New DelhiApril 14It's a brand that does not advertise. It, in fact, celebrates the success of its copycats. And now Fabindia, the craft-conscious enterprise, is a Harvard Business School (HBS) case study.
"It is like playing a tennis match at centre court, Wimbledon in front of a packed stadium. It's a great honour," says Mr Sunil Chainani, Director, who has shared the Fabindia story at IIM-A, and will now be presenting it at HBS on May 1.

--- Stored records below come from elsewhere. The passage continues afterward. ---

Simulation summary

Crystal  Case  Functional  Remark  Result
amorphous Al2O3 with 7.2 OH per nm²  full inhibitor layer of benzenethiol (bound by PhSH + OH* → C6H5S* + H2O), 1.11 nm² cell, 2.7 molecules per nm²  ωB97M-V//r²SCAN+rVV10  r2SCAN+rVV10 missed its lab check on layers' densities and losses; one patch of a glass that a learned potential made; the full layer is unfavourable at 200 °C and 100 Pa; the slab has a lower form  layer-averaged reaction energy per molecule -0.08 eV; re-adsorption reaction energy of the least strongly bound molecule 0.17 eV
surface reaction IrCl3(ads) + SiCl3(ads) → IrCl2(ads) + SiCl4(ads) on Si-terminated IrSi(011) (lattice parameters b < a < c)  -  harmonic transition-state theory on rev-vdW-DF2  this method missed its lab check on barriers; the barrier may be far too high, as the path may not begin at the reactant's lowest pose; the path may not begin at the reactant's pose; further bonds break past the saddle  log₁₀(k_−1/s⁻¹), reverse step, per site with θ = 1 for each reacting adsorbate, T = 300 °C 4.9
low-density a-InGaZnO4 (ρ = 5.53 g/cm³)  Ga atom (bonded to 4 O; 2.79 Å from the defect) at interstitial H (charge -1; as H on metal; nearest metals Zn at 1.8 Å, In at 1.9 Å, Zn at 2.5 Å, Ga at 2.8 Å and In at 3.1 Å)  LAK on r²SCAN geometries  such values missed their lab check; a learned potential made the glass; usually not the lowest form at this charge  NQCC C_Q for Ga-71 -14.4 MHz
bare TiN(100)  reaction [CH3O]* + Ru(dmbd)(CO)3 → [CH3O]Ru(dmbd)(CO)2* + CO (Ru(dmbd)(CO)3 = tricarbonyl(2,3-dimethylbutadiene)ruthenium) at a full inhibitor layer of trimethoxy(propyl)silane (bound by Si(nPr)(OMe)3 → SiC5H13O2* + CH3O*; 1.7 per nm²), 1.78 nm² cell, gas at 10 Pa  transition-state theory on r²SCAN+rVV10  not checked against measurements; its electronic state is in doubt; with estimated vibrations  log10 of the net rate per site in s⁻¹ at 150 °C, for this reaction in the absence of competing ones -24.7; log10 of the net rate per site in s⁻¹ at 250 °C, for this reaction in the absence of competing ones -20.5; log10 of the net rate per site in s⁻¹ at 350 °C, for this reaction in the absence of competing ones -17.6
substitutional C on the Rh site 0.5 Å below the Si-terminated (011) surface of MnP-type RhSi  shortest axis b, longest axis c, carbon relaxes out of the lattice site  rev-vdW-DF2  this method missed its lab check on pure metals  formation energy of substitutional C at the Rh site with respect to CH4(g) − 2 H2(g) and Rh(s) 4.63 eV
GaAs:Se (F-43m, [Se] = 1.4×10²¹ cm⁻³, 6.25% of the As sublattice)  neutral dopants in a periodic supercell, undoped r2SCAN lattice parameters, without SOC  HSE06 on r²SCAN geometries  this method missed its lab check  calculated ΔEg on doping (host-like band edges) -0.062 eV
amorphous gallium-zinc oxide (5:1 Ga:Zn)  Ga atom (with a share of the trapped electrons; neighbours O at 1.94, 2.00 and 2.02 Å; nearest metal Zn at 2.40 Å; 3.71 Å from the defect) at interstitial H (charge -1; as a hydroxyl; nearest metals Ga at 2.4 Å, Ga at 2.6 Å, Ga at 2.6 Å, Ga at 2.8 Å and Zn at 2.8 Å)  DFT (r2SCAN)  not checked against measurements; a learned potential made the glass; it may ionize in a larger cell; metals trap two of the electrons, and in HSE06 such forms are almost never as stable as charge +1; includes a lasting rearrangement of the glass; without the cell's charged background, about 0.2 eV higher per unit of positive charge; with the core hole its sign may differ  initial-state ΔBE(Ga 1s) vs. the Ga mean in the defect-free film -0.39 eV; ΔEB(Ga 1s, initial state) with respect to the same site in the defect-free cell -0.54 eV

According to Dr Mukti Khaire, Assistant Professor, HBS, who has put together the case, students of the Ivy League school are being trained to perform in a globally competitive world, and thus the increasing focus on unique success stories from outside the US. Founded in 1960, Fabindia makes the cut for being an example of a corporation that does not just aim to do well, but does good too. "A strong mission can be both an opportunity and a constraint on the growth of a firm," points out Dr Khaire. However, the private retailer's unique value proposition has not come in the way of it being recognised as big brand today. And this in spite of the fact that Fabindia has never advertised, points out Dr Khaire.
"Our constant endeavour is to resist the temptation of going `mainstream' which is more of a commodities game, and develop and widen the niche markets in which we are the dominant player," says Mr William Bissell, Managing Director, Fabindia.
With 57 stores in the country currently, and one each in Rome, Dubai and Guangzhou, the company is to add close to 200 stores in the next four-five years. And it is also believed to be on a look out for private equity investment.
And, true to its founding mission of creating sustainable employment, it is taking its craftsmen along. From providing jobs for close to 15,000 artisans today, it is hopeful of supporting another 1,00,000 in the next few years.